[SOLVED] Class Weighed Binary Crossentropy not working, even with equal weights

tzeny · June 4, 2019, 5:40pm

Hello,

I have tried using the following custom loss class:

# class BCEWithLogitsLoss():
class CustomWBCE():
    def __init__(self, class_weights=None, **kwargs):
        self.class_weights = class_weights

    def __call__(self, output:Tensor, target:Tensor, **kwargs)->Rank0Tensor:
        output = torch.sigmoid(output)
        
        if output.min() <= 0 or output.max() >= 1:
#             print('Wrong value in output, will give loss nan')
            output = torch.clamp(torch.sigmoid(output),min=1e-8,max=1 - 1e-8)
        
        if self.class_weights is not None:
            assert len(self.class_weights) == 2

            loss = self.class_weights[1] * (target * torch.log(output)) + \
                   self.class_weights[0] * ((1 - target) * torch.log(1 - output))
        else:
            loss = target * torch.log(output) + (1 - target) * torch.log(1 - output)

        loss = torch.neg(torch.mean(loss))

        return loss

The reason I apply the sigmoid is because I am using this in a fast.ai Learner, which does not apply an activation function at the end of the network by default. Sometimes my model outputed a very small value (-136 for example) and torch.sigmoid’s result was 0., which led to a -inf in the torch.log; that’s why I added the torch.clamp.

I have tried it both with weights computed with the formula:

total = negative + positive
w0 = positive / total
w1 = negative / total

And with weights (0.5, 0.5) to test it out.

Both times I got very poor results:

AUC scores (this ranges from 0 to 1, 0.5 being random) after training with different weights:

Calculated weights (0.20, 0.80): 0.51 AUC
Equal weights (0.5, 0.5): 0.45 AUC (worse than random somehow)

Now, if I try to train the model in the same way, but using

loss_bce = fastai.layers.BCEWithLogitsFlat() (flattens the tensors before applying torch.nn.modules.loss.BCEWithLogitsFlat) it gets to 0.83 AUC.

The model is a DenseNet121 based binary classifier; I trained it on X-Rays from the CheXPert14 dataset.
I am on PyTorch version 1.0.1 and fast.ai version 1.0.52.

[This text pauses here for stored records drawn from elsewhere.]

ML-r2SCAN with HSE06's shift predicts that amorphous As24Zn12Se64 (remark: a learned potential made the glass; this method failed a lab check) has a predicted E_Tauc of 1.55 eV.
ML-r2SCAN with HSE06's shift predicts that glassy Ti0.84Si0.16O2 (remark: a learned potential made the glass; this method failed a lab check) has a predicted E_Tauc of 4.11 eV.
ML-r2SCAN with HSE06's shift predicts that amorphous La85Al8Si7 oxynitride with 13% N (remark: a learned potential made the glass; this method failed a lab check) has a predicted E_Tauc of 3.55 eV.
ML-r2SCAN with HSE06's shift gives glassy Ge16Se57Ta27 (remark: a learned potential made the glass; this method failed a lab check) a predicted E_Tauc of 1.84 eV.
ML-r2SCAN with HSE06's shift gives glassy Ga34Ge16Se17Te33 (remark: a learned potential made the glass; this method failed a lab check) a predicted E_Tauc of 0.96 eV.
ML-r2SCAN with HSE06's shift predicts that glassy As14Ge4Sb5Se77 (remark: a learned potential made the glass; this method failed a lab check) has a predicted E_Tauc of 1.48 eV.
ML-r2SCAN with HSE06's shift predicts that glassy Al29As21Te50 (remark: a learned potential made the glass; this method failed a lab check) has a predicted E_Tauc of 1.15 eV.
ML-r2SCAN with HSE06's shift gives glassy La0.67Nb0.33O1.83 (remark: a learned potential made the glass; this method failed a lab check) a predicted E_Tauc of 4.71 eV.
ML-r2SCAN with HSE06's shift predicts that amorphous Ta34Se46Te20 (remark: a learned potential made the glass; this method failed a lab check) has a predicted E_Tauc of 1.75 eV.
ML-r2SCAN with HSE06's shift gives glassy Zr0.85Si0.15O2 (remark: a learned potential made the glass; this method failed a lab check) a predicted E_Tauc of 5.19 eV.
ML-r2SCAN with HSE06's shift predicts that glassy Al0.52Hf0.29Mg0.19O1.55 (remark: a learned potential made the glass; this method failed a lab check) has a predicted E_Tauc of 5.80 eV.
ML-r2SCAN with HSE06's shift predicts that glassy Ge52Se9Si4Te35 (remark: a learned potential made the glass; this method failed a lab check) has a predicted E_Tauc of 0.44 eV.
ML-r2SCAN with HSE06's shift predicts that glassy Si0.56Zn0.23Na0.11Zr0.1O1.605 (remark: a learned potential made the glass; this method failed a lab check) has a predicted E_Tauc of 5.43 eV.
ML-r2SCAN with HSE06's shift predicts that glassy Ga8Ge42S43Sb7 (remark: a learned potential made the glass; this method failed a lab check) has a predicted E_Tauc of 0.72 eV.
ML-r2SCAN with HSE06's shift predicts that amorphous Si52Y30Ti18 oxynitride with 45% N (remark: a learned potential made the glass; this method failed a lab check) has a predicted E_Tauc of 3.49 eV.
ML-r2SCAN with HSE06's shift gives glassy SiHfOxNy (Si:Hf = 90:10, O:N = 56:44) (remark: a learned potential made the glass; this method failed a lab check) a predicted E_Tauc of 4.38 eV.
ML-r2SCAN with HSE06's shift gives glassy Sb29Se12Zn59 (remark: a learned potential made the glass; this method failed a lab check) a predicted E_Tauc of 0.89 eV.
ML-r2SCAN with HSE06's shift gives glassy As9Bi1Ga8Te82 (remark: a learned potential made the glass; this method failed a lab check) a predicted E_Tauc of 0.60 eV.
ML-r2SCAN with HSE06's shift gives amorphous Ti81B11Ba8 oxide (remark: a learned potential made the glass; this method failed a lab check) a predicted E_Tauc of 4.09 eV.
ML-r2SCAN with HSE06's shift gives glassy Ge30Sb26Se5Te39 (remark: a learned potential made the glass; this method failed a lab check) a predicted E_Tauc of 0.40 eV.
ML-r2SCAN with HSE06's shift gives glassy P0.84Ta0.16O2.5 (remark: a learned potential made the glass; this method failed a lab check) a predicted E_Tauc of 5.26 eV.
ML-r2SCAN with HSE06's shift gives glassy As14Se56Te30 (remark: a learned potential made the glass; this method failed a lab check) a predicted E_Tauc of 0.94 eV.
ML-r2SCAN with HSE06's shift gives glassy Ga8Se86Y6 (remark: a learned potential made the glass; this method failed a lab check) a predicted E_Tauc of 1.41 eV.
ML-r2SCAN with HSE06's shift predicts that glassy Ti0.75Nb0.25O2.125 (remark: a learned potential made the glass; this method failed a lab check) has a predicted E_Tauc of 4.03 eV.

Do you have any idea what I’m doing wrong?

KFrank · June 4, 2019, 7:46pm

Hi Andrei!

tzeny:

Hello,

I have tried using the following custom loss class:
# class BCEWithLogitsLoss():
class CustomWBCE():
    def __init__(self, class_weights=None, **kwargs):
        self.class_weights = class_weights
...
…
Sometimes my model outputed a very small value (-136 for example) and torch.sigmoid’s result was 0., which led to a -inf in the torch.log; that’s why I added the torch.clamp.

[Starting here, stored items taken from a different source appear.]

| compound | theory | remark | result |
|---|---|---|---|
| barium stannate–Y$_{0.5}$La$_{0.5}$LuO$_3$ heterointerface on SrTiO$_3$(001) | an ML model of a dielectric-dependent hybrid + spin-orbit coupling | this method failed a lab check | valence band lineup (BaSnO$_3$ measured from La$_{0.5}$Y$_{0.5}$LuO$_3$) -1.30 eV |
| SrSnO3/K0.5Na0.5TaO3 on SrTiO3(001) | an ML model of a dielectric-dependent hybrid + spin-orbit coupling | this method failed a lab check | valence band lineup (SrSnO$_3$ measured from K$_{0.5}$Na$_{0.5}$TaO$_3$) -0.39 eV |
| Ca0.5Pb0.5Zr0.5Hf0.5O3/KTa0.5Nb0.5O3 on Ca0.5Pb0.5Zr0.5Hf0.5O3(001) | an ML model of a dielectric-dependent hybrid + spin-orbit coupling | this method failed a lab check | valence band lineup (Ca$_{0.5}$Pb$_{0.5}$Zr$_{0.5}$Hf$_{0.5}$O$_3$ measured from KTa$_{0.5}$Nb$_{0.5}$O$_3$) 0.83 eV |
| CaHf0.25Ti0.75O3/SrTiO3 on KTaO3(001) | an ML model of a dielectric-dependent hybrid + spin-orbit coupling | this method failed a lab check | valence band lineup (CaHf$_{0.25}$Ti$_{0.75}$O$_3$ measured from SrTiO$_3$) -0.37 eV |
| β-Ga$_{1.5}$Al$_{0.5}$O$_3$–β-AlGa$_{0.5}$In$_{0.5}$O$_3$ heterointerface on β-Al$_{0.75}$In$_{0.5}$Ga$_{0.75}$O$_3$($\bar{2}$01) | an ML model of a dielectric-dependent hybrid + spin-orbit coupling | this method failed a lab check | valence band lineup (β-Al$_{0.5}$Ga$_{1.5}$O$_3$ measured from β-AlIn$_{0.5}$Ga$_{0.5}$O$_3$) -0.10 eV |
| β-Al0.75In0.25GaO3/β-Al1.5In0.5O3 on β-Ga2O3(001) | an ML model of a dielectric-dependent hybrid + spin-orbit coupling | this method failed a lab check | valence band lineup (β-Al$_{0.75}$In$_{0.25}$GaO$_3$ measured from β-Al$_{1.5}$In$_{0.5}$O$_3$) 0.23 eV |
| Ba$_{0.5}$Pb$_{0.5}$Hf$_{0.25}$Sn$_{0.75}$O$_3$–Pb$_{0.5}$Ba$_{0.5}$HfO$_3$ heterointerface on KTa$_{0.5}$Sb$_{0.5}$O$_3$(001) | an ML model of a dielectric-dependent hybrid + spin-orbit coupling | this method failed a lab check | valence band lineup (Ba$_{0.5}$Pb$_{0.5}$Hf$_{0.25}$Sn$_{0.75}$O$_3$ measured from Ba$_{0.5}$Pb$_{0.5}$HfO$_3$) -0.35 eV |
| lanthanum scandate–Ba$_{0.5}$Sr$_{0.5}$Hf$_{0.25}$Ti$_{0.75}$O$_3$ heterointerface on SrTiO$_3$(001) | an ML model of a dielectric-dependent hybrid + spin-orbit coupling | this method failed a lab check | valence band lineup (LaScO$_3$ measured from Ba$_{0.5}$Sr$_{0.5}$Hf$_{0.25}$Ti$_{0.75}$O$_3$) 0.01 eV |
| β-Al$_{0.5}$In$_{0.25}$Ga$_{1.25}$O$_3$–β-AlGa$_{0.75}$In$_{0.25}$O$_3$ heterointerface on β-Ga$_2$O$_3$(010) | an ML model of a dielectric-dependent hybrid + spin-orbit coupling | this method failed a lab check | valence band lineup (β-Al$_{0.5}$In$_{0.25}$Ga$_{1.25}$O$_3$ measured from β-AlIn$_{0.25}$Ga$_{0.75}$O$_3$) 0.18 eV |
| β-Al0.25In0.5Ga1.25O3/β-Ga2O3 on β-Al0.25Ga1.75O3(010) | an ML model of a dielectric-dependent hybrid + spin-orbit coupling | this method failed a lab check | valence band lineup (β-Al$_{0.25}$In$_{0.5}$Ga$_{1.25}$O$_3$ measured from β-Ga$_2$O$_3$) 0.18 eV |
| β-AlGaO$_3$–β-AlGa$_{0.75}$In$_{0.25}$O$_3$ heterointerface on β-Ga$_2$O$_3$(010) | an ML model of a dielectric-dependent hybrid + spin-orbit coupling | this method failed a lab check | valence band lineup (β-AlGaO$_3$ measured from β-AlIn$_{0.25}$Ga$_{0.75}$O$_3$) 0.08 eV |
| β-AlGa$_{0.5}$In$_{0.5}$O$_3$–β-Ga$_{0.5}$Al$_{1.5}$O$_3$ heterointerface on β-Al$_{0.5}$In$_{0.25}$Ga$_{1.25}$O$_3$(010) | an ML model of a dielectric-dependent hybrid + spin-orbit coupling | this method failed a lab check | valence band lineup (β-AlIn$_{0.5}$Ga$_{0.5}$O$_3$ measured from β-Al$_{1.5}$Ga$_{0.5}$O$_3$) 0.10 eV |
| Ca$_{0.5}$Ba$_{0.5}$HfO$_3$–strontium zirconate heterointerface on BaZrO$_3$(001) | an ML model of a dielectric-dependent hybrid + spin-orbit coupling | this method failed a lab check | valence band lineup (Ba$_{0.5}$Ca$_{0.5}$HfO$_3$ measured from SrZrO$_3$) 0.03 eV |
| β-In$_{0.25}$Al$_{0.75}$GaO$_3$–β-In$_2$O$_3$ heterointerface on β-Ga$_2$O$_3$($\bar{2}$01) | an ML model of a dielectric-dependent hybrid + spin-orbit coupling | this method failed a lab check | valence band lineup (β-Al$_{0.75}$In$_{0.25}$GaO$_3$ measured from β-In$_2$O$_3$) -0.61 eV |
| β-Ga$_{0.75}$Al$_{1.25}$O$_3$–β-Ga$_{1.25}$Al$_{0.75}$O$_3$ heterointerface on β-Ga$_2$O$_3$(001) | an ML model of a dielectric-dependent hybrid + spin-orbit coupling | this method failed a lab check | valence band lineup (β-Al$_{1.25}$Ga$_{0.75}$O$_3$ measured from β-Al$_{0.75}$Ga$_{1.25}$O$_3$) -0.14 eV |
| LaSc$_{0.5}$Al$_{0.5}$O$_3$–sodium antimonate heterointerface on SrTiO$_3$(001) | an ML model of a dielectric-dependent hybrid + spin-orbit coupling | this method failed a lab check | valence band lineup (LaAl$_{0.5}$Sc$_{0.5}$O$_3$ measured from NaSbO$_3$) 0.67 eV |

I have tried it both with weights computed with the formula:
total = negative + positive
w0 = positive / total
w1 = negative / total
And with weights (0.5, 0.5) to test it out.
…

First, to answer the question I think you’re asking:

You should be using (as in the comment in your code)
BCEWithLogitsLoss.

BCEWithLogitsLoss supports sample weights, which you
can use for class weights.

Let’s say you have class weight w_1 for class 1, and w_0
for class 0. Let w_n be the sample weight for sample n.
Simply set w_n = w_1 if y_n = 1, and w_n = w_0 if
y_n = 0. (This assumes that the y_n are either 0 or 1, as
they should be if they are binary class labels.)

Now some comments:

Note that using class weights w_1 = w_0 = 1/2 doesn’t give
you the same result as an unweighted loss function. It gives
you 1/2 the unweighted loss function. (The loss for each sample
is multiplied by 1/2). This doesn’t matter a lot, but, for example,
with plain-vanilla stochastic-gradient-descent optimization, it
has the effect of reducing your learning rate by a factor of 1/2.

Instead of clamping the sigmoid of your output, you should be
using torch.nn.LogSigmoid. This avoids the problem of
large negative → sigmoid → 0 → log → -inf.

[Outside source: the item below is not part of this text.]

# Learned estimates of DFT results (not simulated directly)

When an Al dopant on a Sn site (Al_Sn) in HfSnO4 [Cmmm, #65] is calculated with ML-r2SCAN with HSE06 band edges (remark: further charges may be stable), the E(0/-) - E_VBM is 1.0 eV. We ran ML-HSE06 on the (001) surface of Al2GeO5 [Pnma] (from the bulk band edges) and found that its IP is 9.8 eV. We ran ML-r2SCAN on YRu3B2 [P6/mmm] and found that its average linear thermal expansion coefficient at 300 K is 8 10⁻⁶/K. We ran ML-r2SCAN on YPdAl6 [P4/mmm, #123] and found that its estimated band gap Eg is 0.0 eV. When the ZnO(10-10)/PtSn interface is calculated with ML-r2SCAN with HSE06 band edges (remark: this method failed a lab check), the Schottky barrier to the conduction band is 0.1 eV. When NiPdPtZn [I-4m2, #119] is calculated with ML-r2SCAN, the bare plasma frequency ωpl is 5.4 eV. When the NaCl(110) [Fm-3m]/MgSe(100) [Fm-3m] interface is calculated with ML-r2SCAN+rVV10 with HSE06 band edges, the valence band offset ΔEv (positive if lower in MgSe) is -3.2 eV. When Rb5Li6B11O22 [C2] is calculated with ML-r2SCAN, the formation energy per atom is -2.5 eV/atom. We ran ML-r2SCAN on CdBe2Se3 [Fdd2, #43] and found that its clamped-ion permittivity ε∞ computed with the r2SCAN functional is 6.0. When N on O's site in La2Mn2O7 [Fd-3m] is calculated with ML-r2SCAN with HSE06 band edges (remark: further charges may be stable), the E(+/0) - E_VBM is 1.1 eV. We ran ML-r2SCAN on the HfO2–Au3Pt interface (remark: a learned potential made the glass; this method failed a lab check) and found that its Φm,eff is 5.0 eV. When amorphous Cu50K36Sr14 oxide is calculated with ML-r2SCAN+rVV10 (remark: a learned potential made the glass), the modulus of elasticity in tension is 37 GPa. We ran ML-HSE06 on NiZr2S4 [Cm, #8] and found that its estimated band gap Eg is 0.7 eV. When Ce7Ta6C6P [R-3m, #166] is calculated with ML-r2SCAN, quasi-harmonic to first order, the r2SCAN-calculated average linear thermal expansivity at T = 300 K is 6 10⁻⁶/K. When the Sb(01-12)–single-layer α-In2Se3 (octahedral In down) interface is calculated with ML-r2SCAN+rVV10 with HSE06 band edges (remark: this method failed a lab check), the Schottky barrier to the conduction band is -0.4 eV. When amorphous SiO2/HfO2 with a mixed-oxide dipole layer (50% Cs, 50% Y) is calculated with ML-r2SCAN (remark: a learned potential made the glass; this method failed a lab check; the HfO2 is largely crystalline), the Vt shift is -1.21 V. When Ba2Pu2Cu2Se3S3 [Cm, #8] is calculated with ML-r2SCAN+rVV10, the effective hole mass is 1.9 m₀. We ran ML-HSE06 on Sc0.52Si0.43La0.05O0.91N0.54 glass (remark: a learned potential made the glass) and found that its estimated Eg including tail states is 4.1 eV. We ran ML-r2SCAN+U on CuNiPbF8 [P63/mmc] (remark: without LO-TO splitting) and found that its highest Γ-point phonon frequency is 547 1/cm. When the Pr2O3(0001) [P-3m1]/SrMg2As2(0001) [P-3m1] interface, coincidence cell 4 is calculated with ML-r2SCAN+rVV10 (remark: this method failed a lab check), the interfacial work of separation is 1.0 J/m^2. When IrAg(221) surface [Pm-3m, #221] is calculated with ML-r2SCAN, the surface formation energy is 1.4 J/m^2. We ran ML-HSE06 + spin-orbit coupling on GeSn (Sn content 12.5%)/InGaAs (In content 18.75%), pseudomorphic on Si0.375Ge0.625(001) (remark: this method failed a lab check) and found that its valence band offset ΔEv (positive if lower in In0.1875Ga0.8125As) is 0.8 eV. We ran ML-HSE06 on Na2In2SiSn5As2N8 [I-4] and found that its estimated band gap Eg is 0.8 eV. We ran ML-r2SCAN on Gd2Ge2O7 [C2/m, #12] and found that its effective hole mass is 4 m₀. We ran ML-r2SCAN on SrCu2Be [R-3m, #166] and found that its estimated band gap Eg is 0.0 eV. We ran ML-r2SCAN on the Al2O3–crystalline PtAlN2 interface, interfacial oxygen 4.5 nm⁻² (remark: a learned potential made the glass) and found that its ideal work of separation with unrelaxed surfaces is 3.3 J/m^2. When FrAuGeS3 [C2/m] is calculated with ML-r2SCAN+rVV10, the effective mass of electrons is 0.6 m₀. We ran ML-r2SCANh on CaSnO3 [R3c] and found that its formation energy per atom is -2.5 eV/atom. We ran an ML model of a dielectric-dependent hybrid + spin-orbit coupling on CaSnO3/PbHfO3, pseudomorphic on NaTa0.25Nb0.75O3(001) (remark: this method failed a lab check) and found that its valence band offset ΔEv (positive if lower in PbHfO3) is -1.6 eV. We ran ML-HSE06 on TiO2-SiO2 glass (molar ratio 63:37) (remark: a learned potential made the glass) and found that its estimated Eg including tail states is 4.2 eV. We ran ML-r2SCAN+rVV10 on the (100) surface of Sb2TeSe2 [Pnma] and found that its IP is 5.1 eV. We ran ML-r2SCAN, quasi-harmonic to first order on NbTiGe [Pnma, #62] and found that its r2SCAN-calculated average linear thermal expansivity at T = 300 K is 7 10⁻⁶/K.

In general, when you are testing / debugging something like
this, instead of running your full training code with a “default”
value like weights = (0.5, 0.5), you should try calling your
function on a single sample, with your default value and
compare the single numerical result with the result of the
standard unweighted function you are trying to mimic (in
this case BCEWithLogitsLoss). Only when you are happy
that you have that working should you try running a single
batch, and when that is working, try the training.

Lastly, I think this discussion – especially the comment about
avoiding clamping – applies to your earlier thread:

and its linked thread:

Best regards.

K. Frank

tzeny · June 12, 2019, 11:08am

Thank you for the detailed explanation, and tips for debugging. I am trying the BCEWithLogitsFlat (fast.ai wrap for BCEWithLogits) right now. So far it seems to be as good as its unweighted version.